Required action 1
Decide whether each of these statements agrees with the email about SpinPause(), answering yes or no and quoting the deciding words for each: (a) The yield instruction has been in the ISA only for a short time. (b) Hardware vendors are unwilling to implement the instruction because no software is using it. (c) The subject line says that SpinPause() is not implemented for bsd_aarch64/macOS.
Required action 2
According to the email about SpinPause(), what kind of problem do "we seemingly have come to"?

Document extract
---*---

RFR: 8321371: SpinPause() not implemented for bsd_aarch64/macOS
Erik Österlund
eosterlund at openjdk.org
Fri Dec 15 13:17:40 UTC 2023
On Fri, 15 Dec 2023 12:50:04 GMT, Evgeny Astigeevich <eastigeevich at openjdk.org> wrote:
>> Let’s zoom out and look at the big picture for a bit.
>>
>> So yield is the obvious instruction dedicated for this purpose in the ISA, and has been for a very long time. I suppose early ARM chips didn’t have a whole lot of concurrency and implementing it wasn’t all that beneficial as you frankly didn’t spend considerable time spinning. And now we seemingly have come to a classic chicken and egg problem. Software people like us don’t want to use the obvious yield instruction intended for this exact purpose, because hardware vendors haven’t implemented it. And hardware vendors don’t want to implement it, because no software is using it.

---*---

Collected material
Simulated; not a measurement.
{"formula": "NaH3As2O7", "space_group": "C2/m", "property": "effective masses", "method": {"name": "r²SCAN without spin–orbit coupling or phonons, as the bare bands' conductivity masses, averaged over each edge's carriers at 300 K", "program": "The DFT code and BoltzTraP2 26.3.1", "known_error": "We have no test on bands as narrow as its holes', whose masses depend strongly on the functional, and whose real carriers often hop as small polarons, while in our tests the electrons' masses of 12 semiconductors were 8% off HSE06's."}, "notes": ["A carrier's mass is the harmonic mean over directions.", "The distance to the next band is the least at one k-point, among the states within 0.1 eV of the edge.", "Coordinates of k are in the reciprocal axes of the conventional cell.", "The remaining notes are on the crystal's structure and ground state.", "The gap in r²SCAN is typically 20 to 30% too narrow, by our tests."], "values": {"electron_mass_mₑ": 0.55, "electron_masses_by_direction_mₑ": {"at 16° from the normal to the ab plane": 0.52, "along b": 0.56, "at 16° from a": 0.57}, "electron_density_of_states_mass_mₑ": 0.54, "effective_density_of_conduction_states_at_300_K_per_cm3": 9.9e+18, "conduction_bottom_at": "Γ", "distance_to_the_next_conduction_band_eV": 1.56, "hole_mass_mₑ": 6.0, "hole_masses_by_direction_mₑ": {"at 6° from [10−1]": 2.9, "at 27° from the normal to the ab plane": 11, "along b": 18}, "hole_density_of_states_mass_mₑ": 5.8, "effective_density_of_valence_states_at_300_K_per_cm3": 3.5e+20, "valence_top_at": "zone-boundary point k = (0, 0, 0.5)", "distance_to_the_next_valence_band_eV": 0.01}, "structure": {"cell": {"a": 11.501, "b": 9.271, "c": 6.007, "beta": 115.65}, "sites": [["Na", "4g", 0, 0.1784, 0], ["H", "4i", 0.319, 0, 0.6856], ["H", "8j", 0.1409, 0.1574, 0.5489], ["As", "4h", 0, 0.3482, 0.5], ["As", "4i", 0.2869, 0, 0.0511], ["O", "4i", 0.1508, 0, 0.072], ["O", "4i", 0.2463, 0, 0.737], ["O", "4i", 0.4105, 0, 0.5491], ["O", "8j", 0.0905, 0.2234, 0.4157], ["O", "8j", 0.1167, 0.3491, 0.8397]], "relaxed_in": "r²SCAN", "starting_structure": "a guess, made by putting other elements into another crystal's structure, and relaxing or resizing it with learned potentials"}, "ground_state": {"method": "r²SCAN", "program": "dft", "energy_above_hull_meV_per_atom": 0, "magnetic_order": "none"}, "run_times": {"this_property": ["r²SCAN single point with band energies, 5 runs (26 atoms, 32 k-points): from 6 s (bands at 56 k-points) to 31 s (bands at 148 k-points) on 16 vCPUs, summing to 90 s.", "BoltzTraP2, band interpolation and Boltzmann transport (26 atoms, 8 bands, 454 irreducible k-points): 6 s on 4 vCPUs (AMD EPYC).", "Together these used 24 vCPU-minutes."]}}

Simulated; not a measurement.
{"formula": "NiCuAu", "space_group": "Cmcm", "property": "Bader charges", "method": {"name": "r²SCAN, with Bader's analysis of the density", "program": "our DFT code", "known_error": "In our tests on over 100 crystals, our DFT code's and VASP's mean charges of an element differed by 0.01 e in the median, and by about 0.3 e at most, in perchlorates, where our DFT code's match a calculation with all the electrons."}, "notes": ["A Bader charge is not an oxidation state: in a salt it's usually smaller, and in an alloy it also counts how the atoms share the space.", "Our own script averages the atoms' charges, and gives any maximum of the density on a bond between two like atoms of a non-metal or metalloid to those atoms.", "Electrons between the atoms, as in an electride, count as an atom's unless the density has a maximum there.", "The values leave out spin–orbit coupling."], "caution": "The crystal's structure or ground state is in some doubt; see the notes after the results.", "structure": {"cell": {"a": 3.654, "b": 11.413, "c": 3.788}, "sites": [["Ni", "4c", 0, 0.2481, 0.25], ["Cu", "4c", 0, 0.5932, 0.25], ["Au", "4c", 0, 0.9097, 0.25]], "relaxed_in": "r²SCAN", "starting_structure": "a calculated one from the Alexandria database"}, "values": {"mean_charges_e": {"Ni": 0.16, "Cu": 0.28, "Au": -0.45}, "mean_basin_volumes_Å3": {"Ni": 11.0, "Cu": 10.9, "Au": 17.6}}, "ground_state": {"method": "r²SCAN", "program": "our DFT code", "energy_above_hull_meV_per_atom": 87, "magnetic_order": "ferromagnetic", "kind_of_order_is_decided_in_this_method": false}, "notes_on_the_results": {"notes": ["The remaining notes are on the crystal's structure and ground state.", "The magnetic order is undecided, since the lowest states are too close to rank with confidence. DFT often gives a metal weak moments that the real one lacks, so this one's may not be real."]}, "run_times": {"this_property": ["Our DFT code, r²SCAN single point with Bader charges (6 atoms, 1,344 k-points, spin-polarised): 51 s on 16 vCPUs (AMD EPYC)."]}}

---*---

Answer space 1
(a) No: "has been for a very long time". (b) Yes: "hardware vendors don’t want to implement it, because no software is using it". (c) Yes: "SpinPause() not implemented for bsd_aarch64/macOS".

Answer space 2
A classic chicken and egg problem.